Previously, only income tax return preparers were subject to this penalty. Under that old law, the penalty was imposed on an income tax return preparer for taking a position on an income tax return for which there was not a realistic possibility of being sustained on the merits. However, as a result of the Small Business and Work Opportunity Tax Act of 2007 (“2007 Act”) which was passed on May 25, 2007, this penalty was expanded to impose the penalty on preparers of any Federal tax return, including estate and gift tax returns. In addition, the standard of conduct a preparer must meet to avoid imposition of the penalty was increased. Under the 2007 Act, a return preparer could be liable for the penalty if the preparer knew (or reasonably should have known) of the position and there was not a reasonable belief that the position would be “more likely than not” sustained on its merits. Or, if the position was disclosed on the return, then the return preparer could be penalized if she knew there was no reasonable basis for the position taken.

The problem with the new standard imposed by the 2007 Act was that the change in the standard to avoid the preparer penalty (“more likely than not”) was at a higher level than the standard a taxpayer had to meet to avoid the negligence penalty (“substantial authority for the position taken.”) There was much debate in the tax return preparer community over this new standard and the sense of unfairness that went along with this disparate treatment of the taxpayer and the return preparer.
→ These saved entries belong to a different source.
* HfZr3CN3 (P3m1): WC electronic density of states near the Fermi level (within about 0.2 eV) 0.272 states/eV per atom
* Ti4IrCu (No. 123): optB88-vdW electronic density of states near the Fermi level (within about 0.2 eV) 0.563 states/eV per atom
* Ba2Zn4Bi3P (No. 21), (001) plane strained biaxially by +3%: SOGGA (remark: doubtful) electronic density of states near the Fermi level (within about 0.2 eV) 0.241 states/eV per atom, strain energy E_s 12.76 meV atom⁻¹
* TaNb2Mo3 (No. 123), fixed TaW2Mo3 cell: PBEsol electronic density of states near the Fermi level (within about 0.2 eV) 0.548 states/eV per atom, Drude plasma energy ħω_p averaged over directions 8.288 eV, basal-plane Drude plasma energy ħω_p 8.513 eV, ħω_p,c 7.818 eV, directionally averaged resistivity–mean free path product 6.447 10⁻¹⁶ Ω m², ab-plane ρ × λ 6.171 10⁻¹⁶ Ω m²
* Sc4ZrO4 (I4/m): WC+SOC electronic density of states near the Fermi level (within about 0.2 eV) 0.459 states/eV per atom
* Re6AlGe (No. 200): r2SCAN+rVV10 electronic density of states near the Fermi level (within about 0.2 eV) 0.756 states/eV per atom
* MoCu3 (No. 59): HISS electronic density of states near the Fermi level (within about 0.2 eV) 0.405 states/eV per atom
* La2NiSn3 (No. 25), fixed La2NiGe3 cell: PBEsol electronic density of states near the Fermi level (within about 0.2 eV) 0.482 states/eV per atom, Drude plasma energy ħω_p averaged over directions 2.579 eV, directionally averaged resistivity–mean free path product 32.16 10⁻¹⁶ Ω m²
* ZrTe (No. 187), +1.5% uniaxial deformation along [11-20]: LDA electronic density of states near the Fermi level (within about 0.2 eV) 0.152 states/eV per atom, Fermi velocity averaged over the Fermi surface 2.677 10⁵ m/s, strain energy E_s 1.564 meV atom⁻¹, σ (uniaxial, tension positive) 1.433 GPa
* Cr3N (No. 182): r2SCAN electronic density of states near the Fermi level (within about 0.2 eV) 0.890 states/eV per atom
* B2 VRu: HISS electronic density of states near the Fermi level (within about 0.2 eV) 1.111 states/eV per atom, Fermi velocity averaged over the Fermi surface 4.313 10⁵ m/s
* LaYCu2Ge2 (No. 164): PBEsol electronic density of states near the Fermi level (within about 0.2 eV) 0.314 states/eV per atom, G_VRH 57.04 GPa, Young's modulus E in the Hill approximation 141.9 GPa, stiffness matrix element C11 195.1 GPa, stiffness matrix element C12 54.72 GPa, stiffness matrix element C13 62.53 GPa
* Ta2NbRu (No. 123), (100) plane strained biaxially by -1.5%: r2SCAN electronic density of states near the Fermi level (within about 0.2 eV) 0.478 states/eV per atom, Fermi velocity averaged over the Fermi surface 5.721 10⁵ m/s, strain energy E_s 8.181 meV atom⁻¹, mean biaxial stress (tension positive) -5.349 GPa
* CoNiGeSi3 (R3m), +1.6% uniaxial strain along [0001]: vdW-DF2 electronic density of states near the Fermi level (within about 0.2 eV) 0.296 states/eV per atom, strain energy E_s 1.152 meV atom⁻¹, σ (uniaxial, tension positive) 1.434 GPa
* MoCuFeAl (No. 99): HSE06 electronic density of states near the Fermi level (within about 0.2 eV) 0.369 states/eV per atom, Fermi velocity averaged over the Fermi surface 4.933 10⁵ m/s
* Pt3Cd (No. 123): LDA electronic density of states near the Fermi level (within about 0.2 eV) 1.161 states/eV per atom, Fermi velocity averaged over the Fermi surface 3.414 10⁵ m/s
* Li2PtSb (No. 216): HSEsol electronic density of states near the Fermi level (within about 0.2 eV) 0.251 states/eV per atom, Fermi velocity averaged over the Fermi surface 9.898 10⁵ m/s
* BaCuGa2 (No. 166): revTPSS electronic density of states near the Fermi level (within about 0.2 eV) 0.741 states/eV per atom, Fermi velocity averaged over the Fermi surface 4.617 10⁵ m/s
* Ti2PdNi3Al2 (No. 115), +1.5% [001]/[100] shear strain: HSEsol+SOC electronic density of states near the Fermi level (within about 0.2 eV) 0.507 states/eV per atom, strain energy E_s -0.568 meV atom⁻¹, τ_shear 0.649 GPa
* Sr2TiNbO6 (No. 87): HSEsol electronic density of states near the Fermi level (within about 0.2 eV) 0.188 states/eV per atom
* Lu2AsBi (No. 166), fixed La2AsBi cell: LDA electronic density of states near the Fermi level (within about 0.2 eV) 0.152 states/eV per atom, Fermi velocity averaged over the Fermi surface 4.977 10⁵ m/s
* Zr6PtSb2 (No. 189), (11-20) plane strained biaxially by +3.6%: MS-B86bl electronic density of states near the Fermi level (within about 0.2 eV) 0.762 states/eV per atom, strain energy E_s 33.00 meV atom⁻¹, mean biaxial stress (tension positive) 6.335 GPa
* Ru3P2 (No. 164): optB86b-vdW electronic density of states near the Fermi level (within about 0.2 eV) 0.545 states/eV per atom
* MoZn3 (No. 25): mBEEF electronic density of states near the Fermi level (within about 0.2 eV) 0.347 states/eV per atom, Fermi velocity averaged over the Fermi surface 4.380 10⁵ m/s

As a result, in large part, of this debate, the Tax Extenders and Alternative Minimum Tax Relief Act of 2008 (“2008 Act”), passed on Oct. 3, 2008, included a provision that lowered the standards for imposition of preparer penalties in most cases. The 2008 Act reduced the standard for preparer penalties from the “more likely than not” standard to “substantial authority” standard (except for tax shelters and reportable transactions where the “more likely than not” standard is retained) and the 2008 Act makes this new standard retroactive to May 25, 2007, the date the 2007 Act was effective. The IRS issued interim advice in Notice 2009-5 (published on Jan. 21, 2009). As the IRS explained in that notice, the 2008 Act provides that a position on a tax return will be treated as unreasonable (and therefore subject to the penalty) unless (a) there is or was substantial authority for the position taken on the return or (b) the position was properly disclosed and had a reasonable basis. The notice also acknowledges that the “more likely than not” standard is retained for tax shelters and reportable transactions. Further, the notice explains that the term “substantial authority” has the same meaning as used for imposition of the negligence penalty imposed on taxpayers. Substantial authority includes, among other things, the Internal Revenue Code, Treasury Regulations (temporary and final), court cases, revenue rulings, revenue procedures, other published guidance by the IRS, and legislative history.

The lesson to be taken from these developments is that any return preparer, including those professionals that prepare estate and gift tax returns, and even employment tax returns, must be careful to ensure that positions taken on a tax return are based on substantial authority (that is, based on statutes, regulations, court cases, and rulings by the IRS). If a preparer has any doubt about the position, the preparer should disclose the position being taken and that the basis for the position is reasonable, not frivolous. Otherwise, the preparer could be subject to a penalty of at least $1,000 or more if the fee received for the preparation exceeds $2,000.